The mausoleum of Vladimir Lenin, who was the first leader of the Soviet country, is at the wall of the Moscow Kremlin in the center of the Red Square. As in ancient times, the mausoleum is the burial vault for the body of the Communist leader, which it was decided not to bury in a Christian way but to embalm and put in a mausoleum, which would be open for visiting.
The first wooden building of the mausoleum by the Kremlin Wall was erected on January, 27 1924. The architect Shchusev designed the mausoleum as a four-stepped Babylonian ziggurat (burial vault).
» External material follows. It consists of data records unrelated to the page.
First-principles data

## orthorhombic KUO3Br in Cmcm, No. 63
r²SCAN results
V/N: 22 Å³/atom

## trigonal SbP2O6F2 in P-3, No. 147
r2SCAN+rVV10 results
V/N: 14 Å³/atom

## rhombohedral CaHfAsP in R3m, No. 160
r²SCAN results
V/N: 22 Å³/atom

## monoclinic ZnSb2F8 in C2/m, No. 12
r2SCAN+rVV10 results
V/N: 14 Å³/atom

## rhombohedral Nb2Zn3Ga in R-3m, No. 166
r²SCAN results
V/N: 15 Å³/atom

## rhombohedral ThH2Br2 in R-3m, No. 166
r2SCAN+rVV10 results
V/N: 21 Å³/atom

## rhombohedral Ba4AuSb2 in R-3m, No. 166
r2SCAN+rVV10 results
V/N: 40 Å³/atom

## cubic ScFe4P12 in Im-3, No. 204
r²SCAN results
V/N: 14 Å³/atom

## triclinic CsAlAs2O7 in P-1, No. 2
r²SCAN results
V/N: 15 Å³/atom

## cubic SrCoZn3 in Pm-3m, No. 221
r²SCAN results
V/N: 20 Å³/atom

## monoclinic Ag3MoI2Br6 in C2/m, No. 12
r2SCAN+U+rVV10 results
V/N: 28 Å³/atom

## monoclinic CsNiAsF6 in C2, No. 5
r2SCAN+U results
V/N: 18 Å³/atom

## Co5SiB2 in I4/mcm
r²SCAN results
V/N: 9 Å³/atom

## orthorhombic CuAu5Al in Cmcm, No. 63
r²SCAN results
V/N: 17 Å³/atom

## trigonal La4Se2Cl3 in P-3m1, No. 164
r2SCAN+rVV10 results
V/N: 28 Å³/atom

## Au3Sb in Cmcm
r²SCAN results
V/N: 20 Å³/atom

## monoclinic CsK2VBr8 in P2/m, No. 10
r2SCAN+rVV10 results
V/N: 31 Å³/atom

## orthorhombic SrAg2Al5 in Immm, No. 71
r²SCAN results
V/N: 20 Å³/atom

## monoclinic TlNpCl5 in C2/c, No. 15
r2SCAN+U results
V/N: 34 Å³/atom

## triclinic VO2 in P1, No. 1
r2SCAN+U results
V/N: 10 Å³/atom
experiment: VO2 (P21/c): volume = 9.84 Å³/atom (diffraction)

## tetragonal K3ZnBr5 in I4/mcm, No. 140
r2SCAN+rVV10 results
V/N: 31 Å³/atom

## hexagonal Sc4C2TeSe in P-6m2, No. 187
r²SCAN results
V/N: 17 Å³/atom

## tetragonal Bi2O2S in I4/mmm, No. 139
r²SCAN results
V/N: 18 Å³/atom

## monoclinic VRu3Ir in P21/m, No. 11
r²SCAN results
V/N: 14 Å³/atom

## monoclinic AgPdCl6 in C2/c, No. 15
r2SCAN+rVV10 results
V/N: 24 Å³/atom

## orthorhombic LaSc4S6 in Cmcm, No. 63
r²SCAN results
V/N: 20 Å³/atom

## monoclinic AgSbSe2 in Cm, No. 8
r2SCAN+rVV10 results
V/N: 24 Å³/atom

## monoclinic Pd3Pt4Cu in C2/m, No. 12
r²SCAN results
V/N: 15 Å³/atom

## orthorhombic CeCrS3 in Pnma, No. 62
r²SCAN results
V/N: 19 Å³/atom

## Ca3Au4Zn4 in Immm
r²SCAN results
V/N: 21 Å³/atom

## Y2CuGe4O12 in P-1
r2SCAN+U results
V/N: 13 Å³/atom

## trigonal Ga4Cr2O9 in P-3c1, No. 165
r2SCAN+U results
V/N: 10 Å³/atom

However, the same year Shchusev erected a second building, which was also wooden but of much more complicated design. It had columns, pilasters and a tribune. But this building also lasted only 5 years until 1929-30 when the same architect Shchusev built the today Lenin Mausoleum of reinforced concrete paneled with granite, porphyry and marble. The tribune where the Soviet leaders stood during parades and demonstrations are on the mausoleum. The enclosed spaces for the common people are on both sides of the mausoleum.
The mourning hall of 100 m2 is in the center of the mausoleum. The sarcophagus with the embalmed body of the proletarian leader is in the hall. The mausoleum is open for visiting before noon every day of the week excepting Monday and Friday.
After Stalin`s death in 1953, he was also placed in a mausoleum next to Lenin, but on October 30, 1961, the Congress of the CPSU Central Committee decided to bury Stalin`s body. This decision was implemented just the next day - on October 31, 1961, Stalin`s body was buried next to the Mausoleum near the Kremlin wall.